As far as border roads infrastructure is concerned elaborate plans in the shape of Long Term Perspective Plan I and II have been made. But as usual, the implementation of the plans has been very tardy. The slow pace of execution has been attributed to delay in obtaining clearances from multiple authorities, resistance shown by concerned state PWDs in handing over of roads and shortage of staff and restricted fund flows. The Parliament’s Standing Committee on Defence had carried out a detailed review of the BRO’s projects in March last year pointing out the inordinate delays and reasons for the same. However even after more than a year there has been hardly any reassessment of the BRO’s projects. Plans that should have been executed on war-footing lack suitable and robust oversight, monitoring and coordination mechanisms.

What Needs to be Done

While upgrading the dissuasive posture to a deterrence posture would take some time it is the filling in of gaps in our dissuasive forces that needs to be undertaken urgently.

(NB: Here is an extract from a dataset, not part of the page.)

Computed values

crystal & case & theory & remark & result \\
\hline
the reaction Mo(CH3NCH2)* → Mo* + CH3NCH2* on Mo(110) & - & r²SCAN+rVV10//rev-vdW-DF2 & this method puts whole depositions too far uphill & reaction energy (each species adsorbed separately) -0.20 eV \\
Ru(0001) (clean surface) & reaction HfCp(NMe2)3 → Hf(C5H5)(NMe2)2* + NMe2* (HfCp(NMe2)3 = (cyclopentadienyl)tris(dimethylamido)hafnium) at a full inhibitor layer of butanal (bound by butanal → C4H7O* + ½ H2; 3.8 per nm²), less one molecule per cell,, 1.57 nm² cell & r²SCAN+rVV10 & not checked against measurements; the inhibitors move aside, over an unknown barrier & reaction energy (from the separated reactants to the adsorbed products) -0.99 eV \\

A number of measures to strengthen our defence preparedness have been suggested by the outgoing Army Chief and the current incumbent. Some of the priority actions that need to be taken are outlined below:-

The R & AW Report is a timely warning which needs to be taken seriously by our politico-bureaucratic combine otherwise we may be in for another Kargil like surprise. No opportunity should be given to China to teach us a lesson again. In fact we should be prepared to teach a lesson if any conflict is initiated by the PLA. And finally, one should remember the dictum that weakness invites aggression.

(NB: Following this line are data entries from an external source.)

DFT results

| Compound | Symmetry | System | Method | Remark | Result | measured |
|---|---|---|---|---|---|---|
| (112̄0) PdNa₂C₂ surface | #164 | 8.9 Å film | r²SCAN | - | surface energy 0.49 J/m2 | - |
| (112̄0) NbHfCN surface | #160 | 6.4 Å film | GGA-PBE | - | calculated band gap 0.00 eV | - |
| (010) Ta₂AsP surface | #44 | 3.4 Å film | GGA-PBE | - | electron affinity 4.74 eV | - |
| InNi₂Sc₂ | #127 | - | GGA-PBE | doubtful: it includes the strain energy of another functional's geometry | formation energy -0.52 eV/atom | - |
| W₂Se₃S | #8 | 2D slab, 2 layers | HSE06@PBE | - | calculated smallest direct gap 1.786 eV | - |
| (110) CdMgSe₂ surface | #122 | 12.7 Å film | PBE0@PBE | - | ionization potential 7.02 eV | - |
| HfNi2Si2 | I4/mmm | - | PW91 | - | density of states within about 0.2 eV of the Fermi level 0.515 states/eV per atom | - |
| (112̄0) SnGe₂Se₃ surface | #156 | 6.0 Å film | HSE | - | calculated band gap 0.74 eV | - |
| (112̄0) HfCaNP surface | #160 | 5.3 Å film | GGA-PBE | - | mean distance to the nearest neighbour 2.262 Å; distance between the film's outermost nuclei 5.022 Å; shortest distance between two atoms 2.062 Å | - |
| InSbSe3 | C2/m | sheet, 2 layers | MACE-MPA-0+D3(BJ) (machine-learned potential) | - | cleavage energy 0.30 J/m2 | - |
| BiSbSe₃ | #160 | 2D slab, 1 layer | PBE+D3 | doubtful: it includes the strain energy of another functional's geometry | formation energy -0.26 eV/atom | - |
| 4H-ZnS | P63mc | (11-20) surface, 5.8 Å film | HSE06@PBE | - | calculated smallest direct gap 3.743 eV | bulk ZnS (4H, P63mc): band gap = 3.85 eV |
| CrVO4 | I41md | - | GGA-PBE | - | lowest optical phonon at the zone centre (negative if imaginary) -134.2 cm⁻¹ | - |
| ZrHfGe₂S₂ | #99 | neutral V_Hf center, 24-atom cell | GGA-PBE | - | mean outward shift of the defect site's first shell of neighbours 0.009 Å; largest shift of a host atom 0.113 Å | - |
| Ti₂CTe₂ | #139 | - | LDA | - | density of states within about 0.2 eV of the Fermi level 0.794 states/eV per atom | - |
| CuNaBaO₂ | #15 | - | AM05 | - | calculated band gap 1.75 eV | - |
| ZrHf₃O₈ | #121 | neutral V_Hf center (site 2 of 2), 24-atom cell, from the pure elements | PET-OMat-S+D3(BJ) (machine-learned potential) | - | formation energy 16.74 eV | - |
| PdPtTe₄ | #10 | neutral Ptᵢ center, 24-atom cell, from the pure elements | GGA-PBEsol | - | formation energy 0.25 eV | - |
| (110) NiCoRu₂ surface | #47 | 6.3 Å film | r²SCAN | doubtful: it includes the strain energy of another functional's geometry | surface energy 2.23 J/m2 | - |
| Hf₂AlRbS₄O₂ | #65 | - | LDA | - | volume 19.7 Å³/atom | - |
| Mo4S4SeTe3 | P3m1 | neutral Li interstitial, 36-atom cell | PBE+D3(BJ) | doubtful | density of states within about 0.4 eV of the Fermi level 0.157 states/eV per atom | - |
| Si4H | - | sheet, with F for the outermost H | GGA-PBEsol | - | electron affinity 5.91 eV | - |
| zinc-blende SiGe | F-43m | - | GGA-PBE | - | bulk modulus 74 GPa | - |
| tetragonal LaC2 | I4/mmm | (110) surface, 5.6 Å film | GGA-PBE | - | surface energy 0.56 J/m2 | - |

  • The HUMINT cover along the borders needs to be augmented; the density of intelligence posts should also be increased.
  • The quality of the ELINT and COMINT capabilities along the borders needs to be improved and the depth and breadth of such a cover should be enhanced.

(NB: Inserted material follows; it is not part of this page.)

Computed values

With PBEsol + Boltzmann transport, we obtain for NiAs-type NiBi (P6_3/mmc) (remark: the same calculation in r2SCAN missed its lab check) an electron mean free path at 295 K, as ρλ over the phonon-limited resistivity (along a) of 9.43 nm, an electron mean free path at 295 K, as ρλ over the phonon-limited resistivity (along c) of 8.97 nm, a current-weighted electron mean free path at 295 K (along a) of 10.3 nm and a current-weighted electron mean free path at 295 K (along c) of 10.5 nm. With r2SCAN + Boltzmann transport, we obtain for MgAl2 (I4_1/amd) (remark: this method missed its lab check) an electron mean free path at 295 K, as ρλ over the phonon-limited resistivity (along a) of 13.6 nm, an electron mean free path at 295 K, as ρλ over the phonon-limited resistivity (along c) of 12.9 nm, a current-weighted electron mean free path at 295 K (along a) of 14.3 nm and a current-weighted electron mean free path at 295 K (along c) of 13.9 nm.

  • Similarly satellite cover for ISR and target acquisition needs to be supplemented on an urgent basis.
  • Above all basic wherewithal like ammunition deficiencies and improvement of ammunition dumps as brought out by the current and outgoing Army Chiefs, need to be made up speedily. There are large scale voids which has also been described as ‘critical hollowness’ in the army that includes tanks running out of ammunition, obsolete air defence systems and lack of essential weaponry, and lack of critical surveillance and night-fighting capabilities for infantry and special forces.
  • Acquisition of ground attack helicopters, speeding up the acquisition of artillery especially the ultra-light howitzers ex-USA that can be deployed in the mountains and are transportable by helicopters should be resorted to at the earliest. Acquisition of UAV’s and Drones would add to our surveillance, reconnaissance and precision strike capabilities.